**Text shown:**
-- Opening Marker --

I don't think this is the issue. I'd assume that the errors along the lines of:
Traceback (most recent call last):
File "/N/soft/rhel6/python/2.7.3/lib/python2.7/site-packages/threadpool.py", line 156, in run
result = request.callable(*request.args, **request.kwds)
File "/N/soft/rhel6/python/2.7.3/lib/python2.7/site-packages/bigjob/bigjob_agent.py", line 720, in start_new_job_in_thread
if(job_dict["state"]==str(bigjob.state.Unknown)):
KeyError: 'state'
are not standard output for BigJob? At any rate, by looking at the output files by timestamp, it's fairly clear that the job stopped processing subjobs sometime shortly after the pilot job started. In fact, in looking at the list of input files to process, only 31 of the files were processed in one of the runs. I've requested 128 cores for the pilot job so it would seem at least that many should start. In addition there are several hundred files named something along the lines of advert-launcher-machines-sj-f6c08b12-7e33-11e3-8d91-001fc6d94bec (where the sj number is different for every file) all with a single node listed in them that have appeared in my $HOME. This is new behaviour, it hasn't happened with any of my previous BigJob runs.

-- Closing Marker --

**The problem:** According to the BigJob post above, how many cores did the writer request for the pilot job?

**Supplied material:**
-- Opening Marker --

{"compound": "Ag₃Au₆Al", "space_group": "No. 11", "method": "r2SCAN", "volume [Å³ per atom]": 17}
{"compound": "LiSr₂Al(CN₂)₄", "space_group": "No. 15", "method": "r2SCAN", "average partial charge on lithium by Bader partitioning [e]": 0.91, "average partial charge on strontium by Bader partitioning [e]": 1.64, "average partial charge on aluminum by Bader partitioning [e]": 2.52, "average partial charge on carbon by Bader partitioning [e]": 1.78, "average partial charge on nitrogen by Bader partitioning [e]": -1.73}
{"compound": "CaRh₄O₈", "space_group": "No. 166", "method": "r2SCAN", "average Bader volume per Ca atom [Å3]": 12.5, "average Bader volume per Rh atom [Å3]": 11.9, "average Bader volume per O atom [Å3]": 13.5}
{"compound": "SrAuCd", "space_group": "No. 62", "method": "r2SCAN", "imaginary dielectric function ε_2 (interband only) at 0.5 eV": 65, "imaginary dielectric function ε_2 (interband only) at 0.75 eV": 44, "imaginary dielectric function ε_2 (interband only) at 1 eV": 31, "imaginary dielectric function ε_2 (interband only) at 1.25 eV": 22, "imaginary dielectric function ε_2 (interband only) at 1.5 eV": 17, "imaginary dielectric function ε_2 (interband only) at 2 eV": 15}
{"compound": "Zr₃AuAl₃Si₂", "space_group": "No. 189", "method": "r2SCAN", "wavelength of the dip in reflectivity [nm]": 440, "dip reflectivity R_dip [%]": 47}
{"compound": "SrAg2SnS4", "space_group": "I222", "method": "r2SCAN + spin-orbit coupling", "VB spin splitting [meV]": 0.00, "conduction-band spin splitting [meV]": 0.00}
{"compound": "BaAg2SiSe2S2", "space_group": "C2", "method": "r2SCAN+rVV10", "volume [Å³ per atom]": 24}
{"compound": "Mg₂Rh₃As", "space_group": "No. 166", "method": "r2SCAN", "formation energy per atom [eV per atom]": -0.5}
{"compound": "rock-salt LaBi", "method": "r2SCAN+rVV10", "plasma energy ħω_p [eV]": 1.03, "r.m.s. Fermi speed [×10⁵ m/s]": 4.28, "resistivity–mean free path product (ρλ) [×10⁻¹⁶ Ω m²]": 209}
{"compound": "Fe₂MnSi", "space_group": "No. 123", "method": "r2SCAN", "absorption cross section per unit volume of a small sphere in water from 400 to 700 nm [μm²/μm³]": 14, "absorption cross section per unit volume of a small sphere in water from 700 to 1350 nm [μm²/μm³]": 3.3}
{"compound": "BaY₆Si₃B₆O₂₄F₂", "space_group": "No. 156", "method": "HSE06", "calculated bandgap [eV]": 7.1}
{"compound": "CrMn2Co", "space_group": "P4/mmm", "method": "r2SCAN", "volume [Å³ per atom]": 13}
{"compound": "Ti₂Ta₂C₃", "space_group": "No. 12", "method": "r2SCAN", "unscreened Drude plasma frequency ħω_p [eV]": 2.98, "minimum unscreened plasma energy over polarizations [eV]": 2.81, "lowest plasmon energy [eV]": 22.61, "solar absorptivity of the opaque material [%]": 46, "visible light transmission (VLT) through a 10 nm film [%]": 25, "energy width ΔE of the hyperbolic window [eV]": 0.00}
{"compound": "RbLiUSe3", "space_group": "Cmcm", "method": "r2SCAN+rVV10", "formation energy per atom [eV per atom]": -1.6}
{"compound": "SrZnGe₂", "space_group": "No. 63", "method": "r2SCAN", "elastic stiffness C44 [GPa]": 48.5, "elastic stiffness C55 [GPa]": 32.2, "elastic stiffness C66 [GPa]": 36.2}
{"compound": "Sn₂SbO₆", "space_group": "No. 136", "method": "r2SCAN", "wavelength of the dip in reflectivity [nm]": 460, "dip reflectivity R_dip [%]": 6}
{"compound": "SrAg₅Zn₂", "space_group": "No. 71", "method": "r2SCAN", "shear modulus of elasticity [GPa]": 19.1, "E [GPa]": 52.5, "Poisson coefficient": 0.37, "volumetric mass density [g/cc]": 7.81, "modulus of hydrostatic compression [GPa]": 66.2, "A^U": 0.86}
{"compound": "C12H9BrN2O2S", "space_group": "P-1", "method": "r2SCAN+rVV10", "average Bader volume per C atom [Å3]": 10.2, "average Bader volume per H atom [Å3]": 5.6, "average Bader volume per O atom [Å3]": 17.3, "average Bader volume per N atom [Å3]": 12.8, "average Bader volume per S atom [Å3]": 5.6, "average Bader volume per Br atom [Å3]": 40.4}
{"compound": "BaTaSe3", "space_group": "P63/mmc", "method": "r2SCAN+rVV10", "occupation n_5p per Ba atom": 6.0, "occupied Ba 5p band center relative to the Fermi level [eV]": -14.40, "occupation n_5d per Ta atom": 3.8, "occupation n_4p per Se atom": 4.8, "occupied Se 4p band center relative to the Fermi level [eV]": -3.75}
{"compound": "Sr₂Rh₄PtSn₃", "space_group": "No. 115", "method": "r2SCAN", "unscreened Drude plasma frequency ħω_p [eV]": 2.76, "minimum unscreened plasma energy over polarizations [eV]": 2.69, "lowest plasmon energy [eV]": 12.74, "negative of the ratio of the real to the imaginary part of the permittivity at 633 nm": 0.21, "solar absorptivity of the opaque material [%]": 42, "visible light transmission (VLT) through a 10 nm film [%]": 31}
{"compound": "C₂H₆FeO₆", "space_group": "No. 14", "method": "r2SCAN+U+rVV10", "magnetization M [μB/atom]": 0.0}
{"compound": "YAuP₂", "space_group": "No. 129", "method": "r2SCAN", "mean imaginary part of the interband dielectric function from 800 to 2500 nm": 17}
{"compound": "Ag₃Ni₃PtO₈", "space_group": "No. 12", "method": "r2SCAN+U", "shortest Ni–O bond length [Å]": 1.94, "shortest Pt–O bond length [Å]": 1.99, "shortest Ag–O bond length [Å]": 2.04}
{"compound": "chrysoberyl-type BeCr₂O₄", "method": "HSE06", "calculated minimum direct band gap [eV]": 4.64}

Computed values

Q: What does r2SCAN give for the tetragonal AlRh8 (110) surface in I4/mmm (22.7 Å thick layer)?
A: The mean nearest-neighbour (NN) spacing is 2.651 Å, the film thickness measured between the outermost atomic centers is 20.73 Å and the closest atom–atom distance is 2.599 Å.

Task: estimate the r2SCAN result for the monoclinic CoNb2Si2 (010) surface in C2/m (5.5 Å thick layer).
Answer: mean nearest-neighbour (NN) spacing 2.361 Å, film thickness measured between the outermost atomic centers 4.060 Å and closest atom–atom distance 2.117 Å

Task: estimate the r2SCAN result for the (110) surface of Ga2GeS in I-42d (11.9 Å film).
Answer: mean nearest-neighbour (NN) spacing 2.401 Å, film thickness measured between the outermost atomic centers 10.93 Å and closest atom–atom distance 2.349 Å

Q: What does r2SCAN give for the (100) surface of Hg3STe2 in Imm2 (6.7 Å film)?
A: The mean nearest-neighbour (NN) spacing is 2.621 Å, the film thickness measured between the outermost atomic centers is 5.018 Å and the closest atom–atom distance is 2.488 Å.

Q: What does HSE06 give for the (100) surface of Cu2GeSe3 in Cmc21 (17.5 Å film)?
A: The mean nearest-neighbour (NN) spacing is 2.367 Å, the film thickness measured between the outermost atomic centers is 15.86 Å and the closest atom–atom distance is 2.321 Å.

Task: estimate the r2SCAN result for the tetragonal CoRu3Sc4 (100) surface in I4/mmm (6.7 Å thick layer).
Answer: mean nearest-neighbour (NN) spacing 2.704 Å, film thickness measured between the outermost atomic centers 4.536 Å and closest atom–atom distance 2.675 Å

Q: What does HSE06+D3 give for a sheet of BiInTe3 in P21/m (1 layer)?
A: The mean nearest-neighbour (NN) spacing is 2.790 Å, the distance between the outermost atomic planes is 5.060 Å, the unit cell dimension a is 4.381 Å and the lattice parameter b is 11.65 Å.

Q: What does r2SCAN give for the trigonal Au2CoCuSn4 (11-20) surface in P3m1 (8.2 Å thick layer)?
A: The mean nearest-neighbour (NN) spacing is 2.601 Å, the film thickness measured between the outermost atomic centers is 6.554 Å and the closest atom–atom distance is 2.478 Å.

Task: estimate the HSE06 result for the orthorhombic Ag2Cl3Rb (010) surface in Immm (8.2 Å thick layer).
Answer: mean nearest-neighbour (NN) spacing 2.731 Å, film thickness measured between the outermost atomic centers 5.951 Å and closest atom–atom distance 2.562 Å

Q: What does HSE06 give for the (010) surface of In2MnNiO6 in P21/c (10.6 Å film)?
A: The mean nearest-neighbour (NN) spacing is 1.935 Å, the film thickness measured between the outermost atomic centers is 9.955 Å and the closest atom–atom distance is 1.773 Å.

Q: What does r2SCAN give for the trigonal AlPd4ZnZr2 (10-10) surface in P-3m1 (7.4 Å thick layer)?
A: The mean nearest-neighbour (NN) spacing is 2.570 Å, the film thickness measured between the outermost atomic centers is 6.035 Å and the closest atom–atom distance is 2.514 Å.

Task: estimate the r2SCAN result for the orthorhombic Ir5V (100) surface in Cmmm (7.6 Å thick layer).
Answer: mean nearest-neighbour (NN) spacing 2.561 Å, film thickness measured between the outermost atomic centers 5.583 Å and closest atom–atom distance 2.515 Å

Task: estimate the PBEsol result for the (311) surface of L12 MnNi3 in Pm-3m (4.2 Å film).
Answer: mean nearest-neighbour (NN) spacing 2.338 Å, film thickness measured between the outermost atomic centers 3.154 Å and closest atom–atom distance 2.318 Å

Task: estimate the r2SCAN result for the orthorhombic CCuN2 (100) surface in Cmcm (5.9 Å thick layer).
Answer: mean nearest-neighbour (NN) spacing 1.418 Å, film thickness measured between the outermost atomic centers 4.566 Å and closest atom–atom distance 1.225 Å

Task: estimate the PBEsol result for the (010) surface of HfCo6Zn5 in Cmmm (18.2 Å film).
Answer: mean nearest-neighbour (NN) spacing 2.451 Å, film thickness measured between the outermost atomic centers 16.44 Å and closest atom–atom distance 2.421 Å

Q: What does r2SCAN give for the orthorhombic Fe3N2 (001) surface in Pnma (5.5 Å thick layer)?
A: The mean nearest-neighbour (NN) spacing is 1.961 Å, the film thickness measured between the outermost atomic centers is 4.206 Å and the closest atom–atom distance is 1.862 Å.

Task: estimate the r2SCAN result for the tetragonal NbO4V (100) surface in P-421m (7.0 Å thick layer).
Answer: mean nearest-neighbour (NN) spacing 1.887 Å, film thickness measured between the outermost atomic centers 6.659 Å and closest atom–atom distance 1.846 Å

Q: What does r2SCAN give for the cubic AgMg2Y (110) surface in F-43m (12.4 Å thick layer)?
A: The mean nearest-neighbour (NN) spacing is 2.907 Å, the film thickness measured between the outermost atomic centers is 12.09 Å and the closest atom–atom distance is 2.808 Å.

Q: What does PBEsol give for a (001)-cut slab of MnNi2 (approximately 11 Å thick, {100} in cubic notation, with cobalt replacing the outermost manganese)?
A: The mean nearest-neighbour (NN) spacing is 2.428 Å, the distance between the outermost atomic planes is 8.815 Å and the substituent–host nearest-neighbor distance in the film is 2.413 Å.

Task: estimate the PBEsol result for the (001) surface of Y3Ni in Pnma (9.4 Å film).
Answer: mean nearest-neighbour (NN) spacing 2.622 Å, film thickness measured between the outermost atomic centers 7.259 Å and closest atom–atom distance 2.528 Å

Q: What does r2SCAN give for the (001) surface of KInGe2O6 in C2/c (10.9 Å film)?
A: The mean nearest-neighbour (NN) spacing is 1.871 Å, the film thickness measured between the outermost atomic centers is 9.415 Å and the closest atom–atom distance is 1.729 Å.

Q: What does r2SCAN give for the (010) surface of Ta3WMo in C2/m (6.8 Å film)?
A: The mean nearest-neighbour (NN) spacing is 2.699 Å, the film thickness measured between the outermost atomic centers is 4.524 Å and the closest atom–atom distance is 2.644 Å.

Task: estimate the HSE06 result for the tetragonal Ca4PbTe5 (100) surface in I4/mmm (9.0 Å thick layer).
Answer: mean nearest-neighbour (NN) spacing 3.067 Å, film thickness measured between the outermost atomic centers 7.296 Å and closest atom–atom distance 3.028 Å

Q: What does r2SCAN give for the (11-20) surface of Mg2Pd4In3 in P-3m1 (4.5 Å film)?
A: The mean nearest-neighbour (NN) spacing is 2.709 Å, the film thickness measured between the outermost atomic centers is 2.813 Å and the closest atom–atom distance is 2.671 Å.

Computed values

crystal & symmetry & system & functional & remark & result & experiment \\
\hline
rocksalt CdTe & - & ε$_{biax}$ = +1.5% in the (110) plane & DFT (r2SCAN) & - & density of states within about 0.2 eV of the Fermi energy 0.411 states/eV per atom; mean carrier speed at the Fermi energy 4.983 10⁵ m/s; strain energy E$_s$ 2.725 meV per atom; ⟨σ$_∥$⟩ (tension positive) 1.192 GPa & - \\
trigonal BaFeRhO$_6$ & P312 & under an applied pressure of 3 GPa & DFT (PBEsol) & doubtful & density of states within about 0.2 eV of the Fermi energy 0.241 states/eV per atom; near-E$_F$ spin polarization 42.01 %; maximum local spin moment 1.740 μ_B & - \\
cubic TaCr$_2$ & Fd-3m & - & DFT (PBEsol) & - & density of states within about 0.2 eV of the Fermi energy 1.010 states/eV per atom; arithmetic mean of the Voigt and Reuss shear moduli 85.77 GPa; E$_{VRH}$ 232.0 GPa; C$_{11}$ 361.7 GPa; C$_{12}$ 211.7 GPa; C$_{44}$ 93.81 GPa & - \\
monoclinic Hf$_2$RuGe & P2$_1$/m & - & hybrid DFT (HSE06) & - & density of states within about 0.2 eV of the Fermi energy 0.160 states/eV per atom & - \\
tetragonal BaSrAu$_2$S$_2$Br$_2$ & P4mm & - & DFT (PBEsol) & - & density of states within about 0.2 eV of the Fermi energy 0.403 states/eV per atom & - \\
rhombohedral TaWCSi & R3m & - & DFT (PBEsol) & - & density of states within about 0.2 eV of the Fermi energy 0.711 states/eV per atom; mean carrier speed at the Fermi energy 4.321 10⁵ m/s & - \\
Ga₄InAlCu₂La₂ & Pmm2, #25 & +0.75% (100) biaxial strain & r²SCAN+D4 & - & density of states within about 0.2 eV of the Fermi energy 0.268 states/eV per atom & - \\
orthorhombic Pt$_4$In$_3$Tl & Fmmm & - & DFT (PBEsol) & - & density of states within about 0.2 eV of the Fermi energy 0.391 states/eV per atom; arithmetic mean of the Voigt and Reuss shear moduli 8.57 GPa; E$_{VRH}$ 25.23 GPa; Poisson's ratio (Voigt–Reuss–Hill average) 0.471; aggregate compressional wave velocity V$_P$ 3.198 km s⁻¹; S-wave velocity of the polycrystalline material 0.744 km s⁻¹ & - \\
hexagonal NbS & P-6m2 & ε$_{biax}$ = +1.5% in the (0001) plane & DFT-LDA & - & density of states within about 0.2 eV of the Fermi energy 0.598 states/eV per atom; mean carrier speed at the Fermi energy 5.712 10⁵ m/s; strain energy E$_s$ 6.502 meV per atom; ⟨σ$_∥$⟩ (tension positive) 4.811 GPa & - \\
karelianite (V$_2$O$_3$) & - & under an applied pressure of 3 GPa & DFT (PBEsol) & - & density of states within about 0.2 eV of the Fermi energy 0.309 states/eV per atom; near-E$_F$ spin polarization 18.65 %; maximum local spin moment 1.010 μ_B & V2O3 (R-3c) at ambient pressure: ordered moment 1.2 μB (for V) \\
orthorhombic MoSe$_3$ & Imma & - & TPSS & - & density of states within about 0.2 eV of the Fermi energy 0.700 states/eV per atom & - \\
tetragonal MnCu$_4$Al$_5$ & P4/mmm & - & DFT (PBEsol) & doubtful & density of states within about 0.2 eV of the Fermi energy 0.351 states/eV per atom & - \\
Pr2CuN3 & Immm & - & PBEsol+U & - & density of states within about 0.2 eV of the Fermi energy 0.419 states/eV per atom; near-E$_F$ spin polarization 51.09 %; maximum local spin moment 1.807 μ_B & - \\
tetragonal BeCu$_2$PbSe$_4$ & I-42m & - & MS0 & - & density of states within about 0.2 eV of the Fermi energy 0.331 states/eV per atom & - \\
trigonal Ti$_2$SnSe$_6$ & P-31m & - & DFT-LDA & - & density of states within about 0.2 eV of the Fermi energy 0.385 states/eV per atom & - \\
Co3PdNi4 & C2/m & at 10 GPa & BEEF-vdW & - & density of states within about 0.2 eV of the Fermi energy 1.046 states/eV per atom; near-E$_F$ spin polarization -72.32 %; maximum local spin moment 1.703 μ_B & - \\
GaSb & Fm-3m & - & DFT (PBEsol) & - & density of states within about 0.2 eV of the Fermi energy 0.542 states/eV per atom; mean carrier speed at the Fermi energy 11.74 10⁵ m/s & - \\
orthorhombic Ti$_5$Fe$_3$ & Cmmm & - & DFT (r2SCAN) & - & density of states within about 0.2 eV of the Fermi energy 1.158 states/eV per atom; arithmetic mean of the Voigt and Reuss shear moduli 50.09 GPa; E$_{VRH}$ 136.8 GPa; Poisson's ratio (Voigt–Reuss–Hill average) 0.365; aggregate compressional wave velocity V$_P$ 6.166 km s⁻¹; S-wave velocity of the polycrystalline material 2.841 km s⁻¹ & - \\
monoclinic Ni$_3$AgSn$_3$ & Cm & at the lattice parameters of Ni$_3$CuSn$_3$ & HSE12s & - & density of states within about 0.2 eV of the Fermi energy 0.349 states/eV per atom & - \\
tetragonal LaOs$_2$Hg$_2$C & P4/mmm & - & DFT-LDA & - & density of states within about 0.2 eV of the Fermi energy 0.655 states/eV per atom; arithmetic mean of the Voigt and Reuss shear moduli 87.71 GPa; E$_{VRH}$ 227.5 GPa; C$_{11}$ 384.6 GPa; C$_{12}$ 117.9 GPa; C$_{13}$ 124.1 GPa & - \\
B2 PdCu & Pm-3m & - & hybrid DFT (HSE06) & - & density of states within about 0.2 eV of the Fermi energy 0.207 states/eV per atom; mean carrier speed at the Fermi energy 9.843 10⁵ m/s & - \\
gamma′-Pt$_3$Al & - & ε$_{biax}$ = +1% in the (111) plane & DFT (PBEsol) & - & density of states within about 0.2 eV of the Fermi energy 0.667 states/eV per atom; mean carrier speed at the Fermi energy 3.836 10⁵ m/s; strain energy E$_s$ 3.593 meV per atom; ⟨σ$_∥$⟩ (tension positive) 4.327 GPa & - \\
rhombohedral GeSbTe$_3$ & R3m & +4.5% (0001) biaxial strain, out-of-plane dimension fixed & rev-vdW-DF2 & - & density of states within about 0.2 eV of the Fermi energy 0.762 states/eV per atom; ⟨σ$_∥$⟩ (tension positive) 3.244 GPa & - \\
Co2Pt2Ni3 & Cmmm & - & DFT (r2SCAN) & - & density of states within about 0.2 eV of the Fermi energy 0.707 states/eV per atom; near-E$_F$ spin polarization -59.23 %; maximum local spin moment 2.069 μ_B & - \\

-- Closing Marker --

**Answer for the task:** 128 cores.